Batman: Earth One, Vol. 1 is Among the Best of Batman

Earth One is a whole different entity; it changes the tale of the Batman ever so slightly, creating something captivating and powerful without sacrificing the character's integrity.

Writer: Geoff Johns

Artist: Gary Frank

Publisher: DC Comics

I’m so sick of origin stories for Batman. I know who the character is; we all do, at this point. How many times do I have to see Bruce Wayne react to the death of his parents? Don’t you think, after decades of this same story being retold, that it’s time we move on from the start of Batman? Can’t we skip it?

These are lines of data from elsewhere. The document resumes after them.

DFT results

With TASK, we obtain for Ti2InC MAX phase (remark: not checked against measurements) a G/A (ballistic) across (0001) of 0.140 ×10¹⁵ S/m², a G/A (ballistic) across (10-10) of 0.463 ×10¹⁵ S/m², a G/A (ballistic) across (11-20) of 0.434 ×10¹⁵ S/m², a G/A (ballistic) across (10-11) of 0.458 ×10¹⁵ S/m² and a ⟨G/A⟩ in the ballistic limit, averaged over all plane normals of 0.377 ×10¹⁵ S/m².

Calculations on the reaction O-H* + SiMe3(NMe2) → O-SiMe3* + HNMe2 (SiMe3(NMe2) = (dimethylamino)trimethylsilane) on GaN(0001) with three OH and one H2O per four surface Ga atoms (A = 1.05 nm², P = 10 Pa) with transition-state theory on HSE06-D3(BJ)//r2SCAN+rVV10 (remark: r2SCAN+rVV10 missed its lab check on sticking probabilities; the polar slab has an unscreened field; the saddle may be that of another motion; the slab has a lower form; with estimated vibrations) yield a log10 of the net rate per site in s⁻¹ at 150 °C, ignoring competing reactions of -15.2, a log10 of the net rate per site in s⁻¹ at 250 °C, ignoring competing reactions of -13.3, a log10 of the net rate per site in s⁻¹ at 350 °C, ignoring competing reactions of -11.9 and a log10 of the net rate per site in s⁻¹ at 450 °C, ignoring competing reactions of -10.9.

First-principles data

BaLaAgS3 [Cmcm] was studied in DD-r2SCANH, where its calculated smallest direct gap equals 3.446 eV.
Within LC-ωPBE, trigonal TiSn3C4 [P3m1] is found to have a calculated smallest direct gap of 7.443 eV.
Within HSEsol, monoclinic NaTlSe2S [Cm] is found to have a calculated smallest direct gap of 1.551 eV and a hole mass (harmonic mean over directions) of 0.617 m_e.
monoclinic Al8P5Sb3 [Pm] was studied in TASK, where its calculated smallest direct gap equals 1.308 eV.
orthorhombic InVO4 [Pnc2] (lattice fixed to that of InNbO4) was studied in DD-PBE0, where its calculated smallest direct gap equals 3.635 eV.
Within PBEsol, cubic Mg3CdTe4 [P-43m] is found to have a calculated smallest direct gap of 1.807 eV. Experiment gives Mg3CdTe4 (alloy, F-43m) a band gap of 2.8 eV (film).
A-type Y2O3 [P-3m1] (+0.75% uniaxial strain along [1-100]) was studied in HSE06, where its calculated smallest direct gap equals 5.943 eV. As measured, unstrained Y2O3 (Ia-3) has a band gap of 5.6 eV (approximate value).
Within HSE06, cubic K3TeH [Pm-3m] is found to have a calculated smallest direct gap of 4.014 eV.
trigonal Zn3Ga3Si2TaO14 [P321] was studied in HSE06, where its calculated smallest direct gap equals 4.726 eV.
Within RS-DDH, monoclinic Hf3TiO8 [C2/m] (biaxially strained by -1.6% in the (001) plane) is found to have a calculated smallest direct gap of 4.612 eV.
trigonal MgCd2S3 [P-3m1] (biaxially strained by -1% in the (0001) plane) was studied in PBEsol, where its calculated smallest direct gap equals 1.387 eV.
Within HSE06, spinel ZnGa2O4 (pressure: 3 GPa) is found to have a calculated smallest direct gap of 4.671 eV.
monoclinic LaYTa2O8 [P2] (biaxially strained by +1.2% in the (001) plane) was studied in HSE06, where its calculated smallest direct gap equals 5.794 eV.
monoclinic AsTe2 [C2/m] (lattice fixed to that of SbTe2) was studied in HSE06+D3(BJ), where its calculated smallest direct gap equals 0.427 eV.
M'-LuTaO4 was studied in DD-RSH-CAM, where its calculated smallest direct gap equals 7.439 eV.
Within AM05, tetragonal Rb2SrMgBi2 [P-4m2] (lattice fixed to that of Cs2SrMgBi2) is found to have a calculated smallest direct gap of 0.444 eV.
trigonal Mg2SrS3 [P-3m1] was studied in r2SCAN, where its calculated smallest direct gap equals 3.589 eV.
Within HSE06, hexagonal BaAgP [P63/mmc] is found to have a calculated smallest direct gap of 1.131 eV.
Within AM05, rhombohedral CdZnIn4O8 [R3m] (biaxially strained by +1.6% in the (0001) plane) is found to have a calculated smallest direct gap of 0.437 eV.
trigonal InAlN2 [P3m1] was studied in DSH, where its calculated smallest direct gap equals 1.916 eV. In experiments on Al0.5In0.5N (alloy, wurtzite, P63mc), the optical gap is 2.56 eV (film, sputtered on sapphire, degenerate n-type 10^20-10^21 cm-3, Burstein-Moss shifted).
Within HSE06+D3(BJ), P2Se3 [P-3m1] is found to have a calculated smallest direct gap of 0.750 eV.
Within mTASK, Fr2AgGaF6 [Fm-3m] (+0.75% biaxial strain in the (111) plane) is found to have a calculated smallest direct gap of 5.034 eV.
Within HISS, orthorhombic KGaO2 [Pna21] (lattice fixed to that of KAlO2) is found to have a calculated smallest direct gap of 6.247 eV.
α-SnS (pressure: 2 GPa) was studied in r2SCAN+rVV10, where its calculated smallest direct gap equals 1.055 eV. In the lab, SnS (orthorhombic, Pnma) at ambient pressure shows a smallest direct gap of 1.3 eV (approximate).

Simulation summary

With r²SCAN, we obtain for Tl2MoSe4 (#14) a mean atomic volume of 32 Å³/atom.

Within r²SCAN, Ba2Fe2OSe2F2 [I4/mmm] is found to have a V<sub>zz</sub>(O) of -5.16 ×10²¹ V/m², an EFG asymmetry parameter η at the O site of 0.06, a magnitude of the O quadrupole coupling constant of 3.19 MHz, a highest nuclear quadrupole resonance frequency of oxygen of 0.957 MHz, a V<sub>zz</sub>(Se) of -3.57 ×10²¹ V/m² and an EFG asymmetry parameter η at the Se site of 0.00. Within HSE06, Ba<sub>2</sub>F<sub>4</sub>MoO<sub>3</sub> [No. 9] is found to have a computed smallest direct band-gap energy E<sub>g</sub>,dir of 4.70 eV and a computed fundamental gap including spin–orbit effects of 4.69 eV. Within r²SCAN, Ca<sub>2</sub>Cu<sub>3</sub>Ga<sub>2</sub> [No. 12] is found to have a L* value of 81, an a* value of 1, a colour coordinate b* of 7 and a CIELAB chroma C* of 7. Within r²SCAN, Mg14ZrZn [P-6m2] is found to have a mean net atomic charge of Mg from Bader analysis of 0.59 e, a mean net atomic charge of Zr from Bader analysis of -5.79 e and a mean net atomic charge of Zn from Bader analysis of -2.25 e. Within r²SCAN, AsNiPu [No. 194] is found to have a formation enthalpy of -1.0 eV atom⁻¹. Co<sub>4</sub>SrZn<sub>8</sub> [No. 139] was studied in r²SCAN, where its V/N equals 15 Å3/atom. Br<sub>8</sub>Fe<sub>2</sub>RbSr [No. 1] was studied in r2SCAN+U+rVV10, where its magnitude of the Sr quadrupole coupling constant equals 18.6 MHz and its highest nuclear quadrupole resonance frequency of strontium equals 2.86 MHz. Within r2SCAN+U shifted to the HSE06 gap, layered FFeNa<sub>2</sub>O<sub>4</sub>P is found to have a long-wavelength refractive index of 1.59, a high-frequency dielectric constant ε<sub>∞</sub> of 2.54, a n at 589 nm of 1.61, a birefringence Δn at long wavelengths of 0.008, a 589 nm birefringence of 0.009 and a ν<sub>d</sub> of 56. Sc4Pd7Ge6 [Im-3m] was studied in r²SCAN, where its ħω_p equals 2.57 eV, its √⟨v_F²⟩ equals 2.72 ×10⁵ m/s and its electrical resistivity times electron MFP equals 22.2 ×10⁻¹⁶ Ω m². LaZn<sub>3</sub> [No. 59] was studied in r²SCAN, where its imaginary part of the dielectric constant due to interband transitions at 3 eV equals 9.3 and its imaginary part of the dielectric constant due to interband transitions at 5 eV equals 6.9. Al<sub>8</sub>Cu<sub>4</sub>Dy [No. 139] was studied in r²SCAN, where its wavelength of the reflectance dip equals 650 nm and its reflectance at the dip minimum equals 63 %. Within r²SCAN, BiGa<sub>3</sub> [No. 194] is found to have a ratio of absorption cross-section to particle volume for a small sphere suspended in water at wavelengths of 400 to 700 nm of 6.5 μm²/μm³ and a ratio of absorption cross-section to particle volume for a small sphere suspended in water at wavelengths of 700 to 1350 nm of 1.6 μm²/μm³. Sm2PuN4 [Pbam] was studied in r²SCAN, where its energy separation to the next valence band of the same spin equals 0.00 eV. Nb<sub>3</sub>O<sub>10</sub>Sr<sub>4</sub> [No. 139] was studied in r²SCAN, where its product of resistivity and electron mean free path along the least favourable axis equals 67.8 ×10⁻¹⁶ Ω m². Sr2IrIn6 [P-3m1] was studied in r²SCAN, where its D(E<sub>F</sub>) with spin-orbit interaction equals 0.45 per eV per atom. Au<sub>6</sub>Ca<sub>2</sub>Sn [No. 164] was studied in r²SCAN, where its mean net atomic charge of Ca from Bader analysis equals 1.49 e, its mean net atomic charge of Au from Bader analysis equals -0.61 e and its mean net atomic charge of Sn from Bader analysis equals 0.66 e. KN<sub>6</sub>Rb [No. 97] was studied in r2SCAN+SOC, where its SOC-induced valence-band spin splitting equals 0.00 meV and its spin splitting of the conduction band equals 0.00 meV. natroxalate (sodium oxalate) was studied in r²SCAN, where its mean net atomic charge of Na from Bader analysis equals 0.90 e, its mean net atomic charge of C from Bader analysis equals 1.74 e and its mean net atomic charge of O from Bader analysis equals -1.32 e. SbSe<sub>3</sub>Te<sub>2</sub>Y<sub>6</sub> [No. 12] was studied in r2SCAN+rVV10, where its V<sub>zz</sub>(Sb) equals 0.52 ×10²¹ V/m², its EFG asymmetry parameter η at the Sb site equals 0.18, its magnitude of the Sb quadrupole coupling constant equals 6.80 MHz, its highest nuclear quadrupole resonance frequency of antimony equals 2.03 MHz, its V<sub>zz</sub>(Te) equals 4.40 ×10²¹ V/m² and its EFG asymmetry parameter η at the Te site equals 0.07. Mg3Bi [I4/mmm] was studied in r²SCAN, where its imaginary part of the dielectric constant due to interband transitions at 0.5 eV equals 36, its imaginary part of the dielectric constant due to interband transitions at 0.75 eV equals 38, its imaginary part of the dielectric constant due to interband transitions at 1 eV equals 34, its imaginary part of the dielectric constant due to interband transitions at 1.25 eV equals 29, its imaginary part of the dielectric constant due to interband transitions at 1.5 eV equals 27 and its imaginary part of the dielectric constant due to interband transitions at 2 eV equals 24. FrGaHP3O10 [C2] was studied in r²SCAN, where its V/N equals 14 Å3/atom. Within r²SCAN, Ce2NiB10 [Pbam] is found to have a d ln M/d ln V of 4.36 and a bulk modulus under hydrostatic loading of 176 GPa. Within r2SCAN+rVV10, C9H16B10O [P-1] is found to have an oxygen 2p occupation number per atom of 4.6 and a normalized first moment of the occupied O 2p projected density of states about the VBM of -5.02 eV. BiSn2Te4 [Fdd2] was studied in r2SCAN+rVV10, where its product of resistivity and electron mean free path along the least favourable axis equals 78.6 ×10⁻¹⁶ Ω m². Within r²SCAN, CuRhS<sub>4</sub>V [No. 74] is found to have a net magnetization of 0.2 μB per atom. AlBiO<sub>3</sub> [No. 15] was studied in r²SCAN, where its density-of-states mass of conduction electrons equals 0.34 m_e, its CB effective density of states at room temperature equals 5e+18 cm^-3, its energy separation to the next conduction band equals 0.96 eV, its m<sub>h</sub>* equals 1.8 m_e, its density-of-states mass m<sub>d</sub>* for holes equals 3.5 m_e and its effective DOS N<sub>v</sub> (T = 300 K) equals 1.7e+20 cm^-3. Within r²SCAN, Al<sub>2</sub>Na<sub>2</sub>S<sub>6</sub>Sn [No. 12] is found to have a CBM effective mass of 0.84 m_e. AuCa<sub>2</sub>Ga<sub>7</sub> [No. 99] was studied in r²SCAN, where its imaginary part of the dielectric constant due to interband transitions at 0.5 eV equals 40, its imaginary part of the dielectric constant due to interband transitions at 0.75 eV equals 29, its imaginary part of the dielectric constant due to interband transitions at 1 eV equals 20, its imaginary part of the dielectric constant due to interband transitions at 1.25 eV equals 19, its imaginary part of the dielectric constant due to interband transitions at 1.5 eV equals 26 and its imaginary part of the dielectric constant due to interband transitions at 2 eV equals 29. Within r²SCAN, B<sub>2</sub>O<sub>6</sub>Rb<sub>3</sub>Sr [No. 164] (remark: elastically unstable) is found to have an elastic stiffness C11 of 103 GPa, an elastic stiffness C12 of 38.0 GPa, an elastic stiffness C13 of 19.2 GPa, an elastic stiffness C33 of 34.9 GPa, an elastic stiffness C44 of -2.4 GPa and an elastic stiffness C14 of 0.4 GPa. Within r²SCAN, Ca<sub>3</sub>MnN<sub>8</sub>Ta<sub>3</sub> [No. 166] is found to have an average atomic basin volume of calcium from Bader analysis of 11.5 Å³, an average atomic basin volume of manganese from Bader analysis of 7.9 Å³, an average atomic basin volume of tantalum from Bader analysis of 10.1 Å³ and an average atomic basin volume of nitrogen from Bader analysis of 14.1 Å³. Within r2SCAN+SOC, AlFeRh<sub>6</sub> [No. 12] is found to have a magnetocrystalline anisotropy constant of 0.38 MJ/m³ and a magnetic anisotropy ΔE of 0.26 meV per magnetic atom. Hf2Ni9Cu [P4/mmm] was studied in r²SCAN, where its formation enthalpy equals -0.3 eV atom⁻¹.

DFT results

Q: What does GAM give for the magnesium zinc nitride Mg2ZnN2 (space group I4/mmm)?
A: The mean atomic volume is 12 Å³/atom.

Q: What does optB86b-vdW give for Cd2SnGeAs4 (space group C2) (remark: doubtful: it includes the strain energy of another functional's geometry)?
A: The enthalpy of mixing ΔH_mix from the I-42d end members CdSnAs2 and CdGeAs2 is 2.624 meV per atom.

Task: estimate the GAM result for ZnMgGeO4 (space group Imma).
Answer: average electronic part of the relative permittivity 3.674 and long-wavelength refractive index n∞ averaged over polarisation directions 1.917

Q: What does SevenNet-l3i5 (machine-learned potential) give for Sr2CaNi9 intermetallic (space group R3m)?
A: The bulk modulus B is 96 GPa.

Task: estimate the HSE06+D3 result for AgGaP2Se6 (space group C2).
Answer: mean nearest-neighbor distance dNN(Se) 2.191 Å

Task: estimate the DFT-HSE06 result for a Mo dopant on a Nb site (3-fold site) in niobium nitride (space group P-62m) (substitution level 1/18).
Answer: substitution energy E_sub 1.9 eV

Task: estimate the DFT-PBEsol result for Co2Pt2Ni5 (space group C2/m).
Answer: electronic DOS in a window of about ±0.2 eV centered on the Fermi energy 1.246 states/eV per atom, spin polarization near EF -69.09 %, Hill-averaged shear modulus GH 109.5 GPa, modulus of elasticity (Hill average) 285.3 GPa, maximum site-projected spin moment 1.832 μ_B and polycrystalline Poisson's ratio ν (Hill average) 0.303

Q: What does DFT-r2SCAN give for zinc telluride (space group P63mc)?
A: The mean atomic volume is 29 Å³/atom.
As measured, ZnTe (F-43m) has a volume of 28.22 Å³/atom (diffraction).

Task: estimate the DFT-r2SCAN result for a neutral Ta vacancy in TaNb5C3 (space group R3) (36-atom cell).
Answer: electronic DOS in a window of about ±0.4 eV centered on the Fermi energy 0.487 states/eV per atom

Q: What does DFT-r2SCAN give for K3NaCu4S4 (space group C2/m)?
A: The electron effective mass is 0.19 m_e.

Q: What does WC give for a (110) slab of strontium orthostannate (space group Cmce) (13.0 Å thin film)?
A: The E_surf is 1.2 J m-2.

Task: estimate the DFT-HSE06 result for Cl substituting for O (site 11 of 12) in Fe9Al15O32 (space group C2/m) (1 in 32) (remark: not the ground state).
Answer: total spin magnetic moment of the cell 36 μ_B and maximum site-projected spin moment 3.650 μ_B

Task: estimate the optB88-vdW result for the (110) surface of FeIr2Rh (space group Pmm2) (6.5 Å film) (remark: not the ground state).
Answer: workfunction 5.1 eV

Q: What does r2SCAN+SOC give for the calcium yttrium zirconium arsenide CaY2ZrAs4 (space group P2/m)?
A: The electronic DOS in a window of about ±0.4 eV centered on the Fermi energy is 0.138 states/eV per atom.

Q: What does DFT-r2SCAN give for Pt substituting for Ni in Ru2NiCuAl4 (space group Cm) (1 in 4)?
A: The length of lattice vector a is 5.716 Å, the unit cell dimension b is 5.716 Å, the unit-cell parameter c is 6.964 Å, the average of the 8 shortest interatomic distances from the doping site is 2.592 Å and the relative variation of the volume per atom is 1.146 %.

Task: estimate the HSE06+D3(BJ) result for a neutral S antisite on the Te site (site 3 of 3) in ordered GaTe0.375Se0.125S0.5 (space group P1) (32-atom cell, μi = μi(pure element)) (remark: doubtful: it includes the strain energy of another functional's geometry).
Answer: energy of formation -0.6 eV

Q: What does DFT-r2SCAN give for Al substituting for Ni in FePtNi2 (space group P4/mmm) (1 in 16) (remark: doubtful: it includes the strain energy of another functional's geometry)?
A: The substitution energy E_sub is -1.1 eV.

Q: What does DFT-HSE06 give for a Zn dopant on a S site in β-gallium(II) sulfide (x_Zn = 25%)?
A: The computed E_LUMO − E_HOMO is 0.000 eV.

Q: What does DFT-r2SCAN give for a neutral H interstitial defect in sodium orthotitanate (space group P-1) (supercell of 36 atoms)?
A: The largest displacement magnitude among host-lattice atoms is 0.697 Å.

Task: estimate the DFT-HSE06 result for a (100) film of Ta4W intermetallic (thickness ≈ 7 Å, indexed as {210} in the underlying cubic cell, V substituted for the outermost Ta).
Answer: electronic DOS in a window of about ±0.2 eV centered on the Fermi energy 0.783 states/eV per atom

Q: What does DFT-PBEsol give for the manganese silver indium selenide MnAgIn2Se4 (space group I-42m)?
A: The enthalpy of formation is -0.3 eV per atom.

Task: estimate the r2SCAN+SOC result for As substituting for P in W3P (space group C2) (1 in 8) (remark: doubtful: it includes the strain energy of another functional's geometry).
Answer: substitution energy E_sub 1.6 eV

Q: What does mTASK give for a (001) slab of Mg5Pt2 intermetallic (space group C2/c) (7.5 Å thin film)?
A: The electronic DOS in a window of about ±0.2 eV centered on the Fermi energy is 0.342 states/eV per atom.

Q: What does DFT-r2SCAN give for the titanium niobium phosphide Ti2NbP (space group Cmcm)?
A: The crystal density is 5.859 g/cm³, the ⟨dNN⟩ is 2.526 Å, the length of lattice vector a is 3.435 Å, the unit cell dimension b is 9.460 Å, the unit-cell parameter c is 7.661 Å and the mean Nb–neighbor distance (15 nearest neighbors) is 3.008 Å.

I’m glad no one listens to me – otherwise, Earth One may have never been written. I had all but sworn off Batman origin tales after Haunted Gotham – a story that took the core mechanics of the formation of Batman and threw them away; unfortunately, not for the better. I still held the belief that a good origin story could be told, but at this point, I had grown very tired of them. Earth One is a whole different entity; it changes the tale of the Batman ever so slightly, creating something both captivating and powerful without sacrificing the character’s integrity.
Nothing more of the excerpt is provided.